The lawsuit describes Lindsey as a “violent career criminal, with multiple arrests and/or convictions for violent crimes.” At the time of the shooting, Lindsey was on probation from a 2008 Volusia County case, where he was accused of domestic battery, arson and fleeing law enforcement. He received a 10-year suspended prison sentence, which was never enforced despite him violating his probation multiple times.

While responding to the domestic violence call in June, the lawsuit alleges a key to the apartment given to Valencia from Lindsey’s girlfriend didn’t work when he tried opening the door. The woman, Ciara Lopez, told him the lock “often did not work correctly,” the complaint states. Previously released records say Valencia thought Lindsey may have been holding the lock shut.

Because of that, “Kevin was forced to attempt to kick in the door,” the complaint states, which put him in a position to be struck by Lindsey’s bullet.

The suit says the companies were negligent by failing to take proper precautions to protect people on the property “from dangers which were reasonably foreseeable” and should have known Lindsey “constituted an unreasonable and dangerous risk to tenants, tenant’s guests, invitees and others” at the apartment complex.

The companies did not run a criminal background check on Lindsey and nor did they provide working locks and keys to apartment, the suit alleges.

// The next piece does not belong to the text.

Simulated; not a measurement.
{"formula": "Bi2Ga4O9", "space_group": "Pbam", "property": "electric field gradients and quadrupole couplings", "method": {"name": "r²SCAN", "program": "dft", "known_error": "In our tests on 74 crystals, 83 quadrupole couplings of various elements lay typically 10% from the measured ones, and within 25% four times in five, though small ones can be far off."}, "notes": ["The gradients are for atoms at rest. Vzz is the tensor's principal value of largest size. A coupling is the size of eQVzz/h, for the isotope's tabulated quadrupole moment Q (Stone, IAEA, INDC(NDS)-0833, 2021, and for Bi arXiv:2503.19488). A site's number counts its element's sites in the structure's order. The gradients are calculated with harder PAW data than usual, which can change the gradients at elements other than Bi by about a tenth.", "Spin–orbit coupling is left out, which can move the gradients at and beside Bi. In our tests it moved some heavy elements' by next to nothing, and Bi's in Bi₂Se₃ by over half.", "The remaining notes are on the crystal's structure and ground state.", "With spin–orbit coupling a gap in r²SCAN is usually too narrow, so it needn't be nearer the real one than the gap without."], "caution": "Some of these results are doubtful; see the notes after them.", "structure": {"cell": {"a": 7.965, "b": 8.311, "c": 5.906}, "sites": [["Bi", "4g", 0.1748, 0.3297, 0], ["Ga", "4e", 0, 0, 0.2582], ["Ga", "4h", 0.1492, 0.6632, 0.5], ["O", "2d", 0, 0.5, 0.5], ["O", "4g", 0.1473, 0.0685, 0], ["O", "4h", 0.1321, 0.0927, 0.5], ["O", "8i", 0.1301, 0.7929, 0.2433]], "relaxed_in": "r²SCAN", "starting_structure": "a calculated one from the Materials Project"}, "values": {"sites": {"Bi": {"Vzz_1e21_V_per_m2": -54.1, "asymmetry": 0.06, "Vzz_axis": "at 48° to its shortest bond (to O)", "isotope": "209Bi", "quadrupole_coupling_size_MHz": 552, "highest_NQR_line_MHz": 91.9}, "Ga1": {"Vzz_1e21_V_per_m2": 2.64, "asymmetry": 0.94, "isotope": "69Ga", "quadrupole_coupling_size_MHz": 10.9, "highest_NQR_line_MHz": 6.21}, "Ga2": {"Vzz_1e21_V_per_m2": -3.9, "asymmetry": 0.23, "isotope": "69Ga", "quadrupole_coupling_size_MHz": 16.1, "highest_NQR_line_MHz": 8.13}, "O1": {"Vzz_1e21_V_per_m2": 10.7, "asymmetry": 0.23, "isotope": "17O", "quadrupole_coupling_size_MHz": 6.62, "highest_NQR_line_MHz": 1.97}, "O2": {"Vzz_1e21_V_per_m2": -3.43, "asymmetry": 0.64, "isotope": "17O", "quadrupole_coupling_size_MHz": 2.12, "highest_NQR_line_MHz": 0.596}, "O3": {"Vzz_1e21_V_per_m2": -7.96, "asymmetry": 0.54, "isotope": "17O", "quadrupole_coupling_size_MHz": 4.93, "highest_NQR_line_MHz": 1.41}, "O4": {"Vzz_1e21_V_per_m2": -7.34, "asymmetry": 0.57, "isotope": "17O", "quadrupole_coupling_size_MHz": 4.54, "highest_NQR_line_MHz": 1.29}}}, "measured": ["The measured quadrupole coupling of its Bi atoms is 608.3 MHz, for ²⁰⁹Bi, at 77 K, by nuclear quadrupole resonance, on a powder (Kravchenko et al., Zeitschrift für Naturforschung A, 1998).", "The measured asymmetry of the field gradient of its Bi atoms is 0.059, at 77 K, by ²⁰⁹Bi nuclear quadrupole resonance, on a powder (Kravchenko et al., Zeitschrift für Naturforschung A, 1998)."], "ground_state": {"method": "r²SCAN", "program": "dft", "energy_above_hull_meV_per_atom": 0, "magnetic_order": "none"}, "notes_on_the_results": {"notes": ["Among the atoms of Bi, Vzz lies along 2 different directions.", "By Löwdin's projections, Bi's p orbital along the axis of Vzz holds 0.68 electrons, and the two across it 0.48 each on average. These counts move charge from anions to cations, so they compare only between sites with like neighbours, and to about 0.03 electron. In our tests such counts followed large changes of a gradient, but not always those of about 10%.", "Where the asymmetry is near 1, Vzz's sign and axis say little.", "The remaining notes are on the crystal's structure and ground state.", "The crystal's relaxation began in space group Pnma with 60 atoms in the primitive cell, and ended within 0.03 Å of the higher symmetry of space group Pbam.", "The ground state's band edges weren't searched for again with spin–orbit coupling, so its gap with that may be too wide.", "Without spin–orbit coupling, a wide gap in r²SCAN of an oxide of Bi is typically within about 10% of the measured edge of absorption."]}, "run_times": {"this_property": ["r²SCAN single point with electric field gradients (30 atoms, 120 k-points, 800 eV cutoff): 27 s on 16 vCPUs (AMD EPYC).", "r²SCAN single point (30 atoms, 120 k-points): 15 s on 16 vCPUs (AMD EPYC).", "Together these used 11 vCPU-minutes."]}}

The complaint says Lopez, who was not named as a defendant, did not put Lindsey on the lease.

The lawsuit also includes Lindsey’s estate, saying he acted “intentionally and recklessly” when he shot at Kevin Valencia. The suit “demands judgment against [Lindsey] for all damages available under Florida law.”

Attorneys for SPT and Pinnacle were not listed Thursday. A call to Pinnacle’s administrative office was not immediately returned.